Visit Madrid or Barcelona
Friends and clients always ask me, “should I visit Madrid or Barcelona, or which do you think is better?” That is the equivalent of asking Julia Child if she prefers cream or butter!
Madrid and Barcelona are two amazing cities, each offers fantastic food, an enormous buffet of art, history and culture, and incredible spots for great day trips. But there are many differences between the capital and its beach side counter part and how you enjoy them depends very much on your individual taste and your trip objectives. To help frame the question better I often respond by asking if it is their first trip to Spain and do they plan on visiting more than once?
If you do know you will be back to visit again you can spend more time in one place to really get to know it more in depth. Then on the next rip you choose another city. This is the best way to really get to know a city like a local. But on the other hand there is the “tapas approach”, try a small plate of each so you get to know more of what you like and do not like. A few days of Madrid, a few days of Barcelona, and a couple plates of Andalusia or northern country.
First of all I will start with Barcelona.

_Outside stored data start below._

H 10.859 3.357 5.474
H 7.132 6.53 5.474
H 3.405 9.703 5.474
O 5.86 1.102 6.332
O 2.133 4.275 6.332
O 11.262 7.448 6.332
O 7.535 10.621 6.332
Si 6.589 2.542 6.355
Si 2.862 5.715 6.355
Si -0.866 8.888 6.355
Si 8.264 12.061 6.355
Si 2.254 0.294 6.843
O 9.267 0.518 6.773
Si 11.383 3.467 6.843
O 5.539 3.691 6.773
Si 7.656 6.64 6.843
O 1.812 6.864 6.773
Si 3.929 9.813 6.843
O 10.941 10.037 6.773
O 0 2.816 6.898
O 9.129 5.989 6.898
O 5.402 9.162 6.898
O 1.675 12.335 6.898
Si 5.232 0.017 7.345
O 2.383 1.84 7.29
Si 1.505 3.19 7.345
O 11.512 5.013 7.29
Si 10.634 6.363 7.345
O 7.785 8.186 7.29
Si 6.907 9.536 7.345
O 4.058 11.358 7.29
O 7.806 2.577 7.414
O 4.078 5.75 7.414
O 0.351 8.923 7.414
O 9.48 12.096 7.414
Si 9.103 1.722 7.834
Si 5.377 4.891 7.847
Si 1.648 8.068 7.839
O 10.41 2.67 7.866
O 6.681 5.845 7.866
O 2.957 9.015 7.866
Si 10.778 11.235 7.854
O -0.774 12.19 7.865
O 5.275 0.638 8.835
O 1.53 3.803 8.848
O 10.67 7.003 8.829
O 6.935 10.15 8.847
O 8.875 1.12 9.307
O 5.185 4.294 9.334
O 1.43 7.478 9.321
O 10.595 10.64 9.345
O 9.614 5.064 10.214
O 2.14 11.402 10.242
Si 4.849 0.186 10.324
O 0.503 1.876 10.284
Si 10.253 6.548 10.319
O 5.884 8.222 10.263
Si 6.517 9.708 10.344
Si 1.132 3.362 10.353
O 11.101 0.574 10.624
Si 9.605 1.157 10.742
O 7.38 3.765 10.736
O 3.639 6.925 10.661
Si 5.868 4.321 10.8
Si 2.142 7.513 10.767
O -0.098 10.11 10.796
Si -1.612 10.67 10.828
O 3.741 1.205 10.903
O 9.145 7.556 10.921
O 0.026 4.367 10.975
O 5.41 10.716 10.957
O 6.131 0.238 11.299
Si 12.548 0.886 11.278
O 9.696 2.667 11.32
O 2.42 3.422 11.323
Si 8.883 4.061 11.256
O 11.546 6.592 11.28
Si 5.106 7.222 11.271
O 7.787 9.755 11.335
Si 1.409 10.416 11.304
O 5.917 5.83 11.39
O 2.217 9.016 11.364
O -1.563 12.18 11.414
O 8.744 0.235 11.735
O 5.005 3.379 11.78
O 1.288 6.581 11.759
O 10.363 9.738 11.808
Si 3.644 2.508 11.857
Si -0.078 5.723 11.856
Si 9.011 8.854 11.885
Si 5.329 12.066 11.85
O 12.426 1.517 12.767
O 8.934 4.664 12.759
O 5.041 7.829 12.775
O 1.469 11.035 12.802
H 12.039 2.394 12.855
H 8.447 5.473 12.941
H 4.652 8.7 12.898
H 1.125 11.921 12.952
O 3.398 2.01 13.364
O -0.307 5.374 13.407
O 8.739 8.367 13.385
O 5.14 11.714 13.406
H -0.036 8.475 13.529
H 7.639 2.152 13.604
H 5.954 1.757 13.947
H 11.121 8.158 13.89
H 3.83 4.998 14.126
H 6.782 6.074 14.209
H 9.876 0.402 14.304
C 6.967 1.714 14.348
C -0.724 8.079 14.282
H 6.392 9.894 14.288
F -0.605 12.458 14.264
H 0.927 3.639 14.399
F 10.274 11.543 14.38
H 2.194 6.816 14.616
C -1.297 11.388 14.621
H 5.223 4.055 14.653
Si -0.227 6.353 14.759
Si 5.434 12.662 14.752
Si 3.181 2.707 14.864
C 4.178 4.282 14.876
Si 8.032 8.109 14.863
H 8.304 5.601 15.007
C 7.494 6.331 14.999
C 9.308 -0.001 15.146
H 0.835 2.013 15.067
C 1.364 2.965 15.136
C 6.532 9.183 15.101
H 7.013 2.354 15.233
H 5.628 8.576 15.17
H -0.647 8.729 15.157
C 1.514 6.481 15.403
H 7.666 11.71 15.386
H 10.479 5.508 15.635
H 4.144 4.782 15.847
H 1.9 5.55 15.812
H 3.381 11.814 15.814
H 6.952 6.218 15.943
F -1.085 11.111 15.899
H 9.488 0.654 16.004
C 11.505 5.548 16.003
H 6.63 9.751 16.028
H 3.358 0.544 16.055
H 1.183 3.381 16.13
H 9.562 9.575 16.137
C 4.425 11.908 16.119
H 4.882 1.431 16.155
C 3.799 1.536 16.167
H 11.831 4.521 16.181
H 1.539 7.233 16.197
H 10.16 7.914 16.163
C 9.261 8.526 16.196
H 4.787 10.909 16.363
H 11.506 6.072 16.961
H 4.457 12.51 17.03
H 3.511 1.912 17.153
H 8.788 8.375 17.17

A slab (C13F3H48O64Si36, net moment 1 μB), relaxed in r2SCAN+rVV10 with the first 40 atoms held:
164
Lattice="12.8567 0 0 -2.0524 12.6918 0 0 0 29" pbc="T T F"
H 7.08 2.814 5
H 3.353 5.987 5
H -0.375 9.16 5
H 8.755 12.333 5
H 1.73 0.184 5.474
H 10.859 3.357 5.474
H 7.132 6.53 5.474
H 3.405 9.703 5.474
O 5.86 1.102 6.332
O 2.133 4.275 6.332
O 11.262 7.448 6.332
O 7.535 10.621 6.332
Si 6.589 2.542 6.355
Si 2.862 5.715 6.355
Si -0.866 8.888 6.355
Si 8.264 12.061 6.355
Si 2.254 0.294 6.843
O 9.267 0.518 6.773
Si 11.383 3.467 6.843
O 5.539 3.691 6.773
Si 7.656 6.64 6.843
O 1.812 6.864 6.773
Si 3.929 9.813 6.843
O 10.941 10.037 6.773
O 0 2.816 6.898
O 9.129 5.989 6.898
O 5.402 9.162 6.898
O 1.675 12.335 6.898
Si 5.232 0.017 7.345
O 2.383 1.84 7.29
Si 1.505 3.19 7.345
O 11.512 5.013 7.29
Si 10.634 6.363 7.345
O 7.785 8.186 7.29
Si 6.907 9.536 7.345
O 4.058 11.358 7.29
O 7.806 2.577 7.414
O 4.078 5.75 7.414
O 0.351 8.923 7.414
O 9.48 12.096 7.414
Si 9.104 1.72 7.84
Si 5.376 4.891 7.846
Si 1.649 8.07 7.835
O 10.41 2.672 7.866
O 6.682 5.843 7.866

I recently revisited Barcelona this past spring and fell in love with it again. All the Gaudi, architecture and food can keep you busy for weeks in this town but to ad to that its right on the sea. If you love the sea Barcelona is the place to go. A beach break is only a short walk or taxi ride away from your hotel. And as it is on the water it never gets nearly as hot as Madrid does in summer or as cold during the winter. There is a down side, it also receives the lions share of cruise ship tourism. It is absolutely rammed with visitors that descend upon the city for the day, practically all of them in groups no less than twenty.
Barcelona has a completely different feel to it than Madrid. The streets are wider, the layout (outside the gothic quarter) is a grid and easier to navigate. It somehow has a familiar feel about it. After some thought and asking friends who know the city I realized that Barcelona is more of a European city. Gaudi and the architecture make it unique but the feel is distinctively European and that may be why many visitors feel more comfortable there initially. Barcelona is also Catalan, a culture and language very different from what we think as typically Spanish. Even the level of experimentation in Catalan cooking sets it apart from the Castilian style.
Madrid on the other hand is the capital of Castilian culture. As a foreigner living here I see Madrid as more typically Spanish, from bullfighting to Jamon Serrano and Manchego cheese. Flamenco artists come to Madrid if they want to be well known, not Barcelona. Madrid intersects all of Spain, it has a little bit of each corner of Spain represented here. As the home to the royal family is does have an elegant air about it, more grand somehow. Madrid has a more serious nature to it, less fantasy more reality. Now whether that is good or bad when it comes to your vacation is entirely up to you.
In short Madrid is distinctively Spanish and more representative of the entire country as opposed to Barcelona is Catalan first and foremost. So unless you are visiting Spain only once in your life and only for three days why choose? With the high speed AVE from Madrid to Barcelona only being a two hour and thirty minute ride down town to down town there is no excuse not to enjoy both cities in the same trip!